At this point, I’ll turn the call over to Alan for his comments on the reminder of the income statement and balance sheet.

Alan Krenek

Thanks, Ken, and good morning to everyone. Today, I'd like to review our G&A and nonoperating items in more detail and then discuss our balance sheet and capital requirements and resources.

Our G&A expense for the third quarter of 2008 was $30.6 million or 11% of revenue compared to $25.5 million or 11% of revenue during the third quarter of 2007 and was up approximately 14% sequentially on a revenue increase of 10%. The sequential increase is mainly due to the items linked to increased revenues and profitability such as incentive compensation, facility expenses et cetera, as well as increases in salary and wages and bad debt expense. For the full year in 2008 we expect that G&A expense as a percent of revenue will average 11%, which is no change from prior guidance.

Depreciation and amortization expense in the third quarter of 2008 was $29.3 million compared to $23.6 million in the same period of 2007. This increase reflects the continuation of our capital expenditure program as well as the acquisitions that we have closed in the past year. For 2008, based on our current capital expenditure program, we estimate that depreciation and amortization expense will be between $118 million to $120 million, no change from prior guidance.

Net interest expense in the third quarter of 2008 was $5.7 million down from $6.5 million in the third quarter of 2007 and $6 million in the second quarter of 2008. This reduction in interest was mainly due to lower effective interest rates on the outstanding balance on our revolver.

──────

**WORK ITEM:** According to the earnings call remarks, what was depreciation and amortization expense in the third quarter of 2008?

──────

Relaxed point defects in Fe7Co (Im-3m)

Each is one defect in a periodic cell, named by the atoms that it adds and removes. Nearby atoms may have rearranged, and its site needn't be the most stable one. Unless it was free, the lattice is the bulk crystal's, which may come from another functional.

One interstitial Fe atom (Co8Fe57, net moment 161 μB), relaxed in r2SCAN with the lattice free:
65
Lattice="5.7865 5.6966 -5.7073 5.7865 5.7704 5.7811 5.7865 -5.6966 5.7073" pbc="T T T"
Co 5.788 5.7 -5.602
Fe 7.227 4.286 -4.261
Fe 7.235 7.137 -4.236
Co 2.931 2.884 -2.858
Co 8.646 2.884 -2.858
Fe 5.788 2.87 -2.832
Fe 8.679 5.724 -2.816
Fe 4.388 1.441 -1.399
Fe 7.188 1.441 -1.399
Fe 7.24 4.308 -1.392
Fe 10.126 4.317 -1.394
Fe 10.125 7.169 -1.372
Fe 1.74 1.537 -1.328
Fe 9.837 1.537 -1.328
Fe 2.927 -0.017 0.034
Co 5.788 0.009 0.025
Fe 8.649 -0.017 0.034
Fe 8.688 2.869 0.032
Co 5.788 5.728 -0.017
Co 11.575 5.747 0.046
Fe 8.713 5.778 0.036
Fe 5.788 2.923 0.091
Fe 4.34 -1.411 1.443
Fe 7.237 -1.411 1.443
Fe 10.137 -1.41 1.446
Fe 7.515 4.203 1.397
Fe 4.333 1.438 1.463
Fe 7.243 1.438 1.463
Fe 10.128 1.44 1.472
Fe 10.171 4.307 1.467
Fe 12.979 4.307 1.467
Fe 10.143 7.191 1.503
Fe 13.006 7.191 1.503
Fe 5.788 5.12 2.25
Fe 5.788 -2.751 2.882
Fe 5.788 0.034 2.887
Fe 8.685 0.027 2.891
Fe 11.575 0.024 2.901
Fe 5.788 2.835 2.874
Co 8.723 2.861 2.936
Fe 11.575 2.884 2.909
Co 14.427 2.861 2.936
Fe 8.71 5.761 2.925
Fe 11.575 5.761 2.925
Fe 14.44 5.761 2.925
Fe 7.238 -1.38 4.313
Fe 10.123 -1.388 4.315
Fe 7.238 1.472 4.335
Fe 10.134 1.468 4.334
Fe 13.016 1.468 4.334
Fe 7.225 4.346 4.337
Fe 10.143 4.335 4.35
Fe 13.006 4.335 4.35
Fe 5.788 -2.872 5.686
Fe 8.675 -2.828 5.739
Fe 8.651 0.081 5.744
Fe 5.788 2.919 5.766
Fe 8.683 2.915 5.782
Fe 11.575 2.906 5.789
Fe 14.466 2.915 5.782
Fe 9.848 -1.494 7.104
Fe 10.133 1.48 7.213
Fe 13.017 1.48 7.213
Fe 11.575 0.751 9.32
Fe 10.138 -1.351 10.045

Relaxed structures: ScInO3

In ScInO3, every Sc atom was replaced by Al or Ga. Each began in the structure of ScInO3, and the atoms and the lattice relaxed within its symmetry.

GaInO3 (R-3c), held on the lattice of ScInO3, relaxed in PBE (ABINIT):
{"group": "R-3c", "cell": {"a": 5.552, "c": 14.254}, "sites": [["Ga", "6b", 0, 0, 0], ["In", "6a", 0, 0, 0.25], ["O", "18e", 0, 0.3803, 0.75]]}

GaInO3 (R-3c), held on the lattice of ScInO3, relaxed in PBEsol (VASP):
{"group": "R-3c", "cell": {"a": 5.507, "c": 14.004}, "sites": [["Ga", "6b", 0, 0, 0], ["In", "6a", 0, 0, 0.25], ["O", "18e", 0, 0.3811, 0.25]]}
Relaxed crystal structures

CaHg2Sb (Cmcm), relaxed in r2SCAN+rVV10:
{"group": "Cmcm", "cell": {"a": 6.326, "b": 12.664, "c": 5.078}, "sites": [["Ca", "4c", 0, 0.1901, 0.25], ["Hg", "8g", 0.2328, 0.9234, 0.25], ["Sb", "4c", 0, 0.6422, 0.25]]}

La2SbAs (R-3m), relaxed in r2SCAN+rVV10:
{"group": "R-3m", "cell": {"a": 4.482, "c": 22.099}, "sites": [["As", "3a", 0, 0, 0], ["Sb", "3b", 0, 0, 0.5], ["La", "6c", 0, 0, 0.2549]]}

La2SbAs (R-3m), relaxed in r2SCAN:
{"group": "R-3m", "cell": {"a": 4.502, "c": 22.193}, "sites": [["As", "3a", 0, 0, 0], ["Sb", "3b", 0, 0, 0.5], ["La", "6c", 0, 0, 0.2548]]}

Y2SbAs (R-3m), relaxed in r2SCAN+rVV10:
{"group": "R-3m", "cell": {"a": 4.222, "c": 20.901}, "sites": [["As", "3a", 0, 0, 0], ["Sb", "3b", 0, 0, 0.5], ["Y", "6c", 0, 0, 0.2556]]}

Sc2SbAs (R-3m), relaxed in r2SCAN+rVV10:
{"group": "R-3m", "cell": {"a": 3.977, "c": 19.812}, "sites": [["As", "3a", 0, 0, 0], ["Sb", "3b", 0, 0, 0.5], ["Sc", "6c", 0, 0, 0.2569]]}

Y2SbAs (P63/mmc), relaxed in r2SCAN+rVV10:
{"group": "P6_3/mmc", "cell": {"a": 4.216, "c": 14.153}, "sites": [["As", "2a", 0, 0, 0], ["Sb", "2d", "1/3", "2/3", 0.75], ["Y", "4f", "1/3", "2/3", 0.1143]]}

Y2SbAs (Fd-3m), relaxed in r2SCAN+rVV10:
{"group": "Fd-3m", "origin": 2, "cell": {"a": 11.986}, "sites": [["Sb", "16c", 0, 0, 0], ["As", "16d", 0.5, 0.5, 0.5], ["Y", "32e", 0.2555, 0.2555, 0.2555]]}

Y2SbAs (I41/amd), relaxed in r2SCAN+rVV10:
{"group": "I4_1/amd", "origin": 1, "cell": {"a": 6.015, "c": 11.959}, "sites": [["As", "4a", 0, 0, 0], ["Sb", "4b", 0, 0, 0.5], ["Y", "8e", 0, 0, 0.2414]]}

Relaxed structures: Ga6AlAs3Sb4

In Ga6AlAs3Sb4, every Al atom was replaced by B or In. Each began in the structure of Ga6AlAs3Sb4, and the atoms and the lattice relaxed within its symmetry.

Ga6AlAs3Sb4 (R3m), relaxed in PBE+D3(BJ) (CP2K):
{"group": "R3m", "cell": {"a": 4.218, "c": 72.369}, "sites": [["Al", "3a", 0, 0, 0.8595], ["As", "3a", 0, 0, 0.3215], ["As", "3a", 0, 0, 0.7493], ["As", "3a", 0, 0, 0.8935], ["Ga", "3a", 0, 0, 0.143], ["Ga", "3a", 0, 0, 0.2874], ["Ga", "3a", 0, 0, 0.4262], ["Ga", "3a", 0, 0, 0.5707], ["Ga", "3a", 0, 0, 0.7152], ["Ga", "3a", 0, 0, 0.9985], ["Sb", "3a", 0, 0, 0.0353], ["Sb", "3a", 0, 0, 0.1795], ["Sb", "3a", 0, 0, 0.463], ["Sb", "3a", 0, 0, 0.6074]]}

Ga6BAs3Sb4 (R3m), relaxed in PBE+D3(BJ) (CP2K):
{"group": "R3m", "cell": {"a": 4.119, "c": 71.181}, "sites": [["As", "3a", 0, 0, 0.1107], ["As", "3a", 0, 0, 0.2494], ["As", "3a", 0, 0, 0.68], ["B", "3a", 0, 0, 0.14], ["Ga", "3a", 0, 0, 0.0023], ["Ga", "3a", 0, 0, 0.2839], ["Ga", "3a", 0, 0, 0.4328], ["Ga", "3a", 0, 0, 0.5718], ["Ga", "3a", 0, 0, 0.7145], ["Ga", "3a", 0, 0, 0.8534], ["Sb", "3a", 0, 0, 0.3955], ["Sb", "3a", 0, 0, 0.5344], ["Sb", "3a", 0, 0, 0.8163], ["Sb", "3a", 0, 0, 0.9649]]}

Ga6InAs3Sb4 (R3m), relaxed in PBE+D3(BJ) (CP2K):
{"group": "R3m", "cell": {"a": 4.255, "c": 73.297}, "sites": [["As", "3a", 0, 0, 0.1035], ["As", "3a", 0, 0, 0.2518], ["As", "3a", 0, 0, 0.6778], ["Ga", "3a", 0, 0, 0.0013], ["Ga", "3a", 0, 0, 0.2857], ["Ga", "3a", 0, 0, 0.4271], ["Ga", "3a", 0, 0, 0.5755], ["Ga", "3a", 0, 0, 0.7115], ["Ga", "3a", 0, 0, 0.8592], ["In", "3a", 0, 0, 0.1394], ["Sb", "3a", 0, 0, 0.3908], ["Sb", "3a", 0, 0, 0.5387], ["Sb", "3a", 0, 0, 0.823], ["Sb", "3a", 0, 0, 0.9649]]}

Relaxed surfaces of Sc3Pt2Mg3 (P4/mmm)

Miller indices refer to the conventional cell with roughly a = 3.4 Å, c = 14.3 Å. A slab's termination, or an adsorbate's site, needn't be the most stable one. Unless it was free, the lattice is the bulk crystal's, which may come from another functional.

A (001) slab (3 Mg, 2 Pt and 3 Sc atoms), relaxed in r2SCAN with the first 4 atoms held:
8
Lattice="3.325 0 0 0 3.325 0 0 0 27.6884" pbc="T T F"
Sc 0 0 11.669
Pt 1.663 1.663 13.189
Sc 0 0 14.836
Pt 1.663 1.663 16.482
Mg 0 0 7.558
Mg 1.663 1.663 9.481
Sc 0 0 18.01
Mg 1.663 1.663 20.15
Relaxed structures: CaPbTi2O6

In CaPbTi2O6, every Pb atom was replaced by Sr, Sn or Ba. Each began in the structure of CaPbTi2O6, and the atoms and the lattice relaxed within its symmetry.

──────

**TASK RESPONSE:** $29.3 million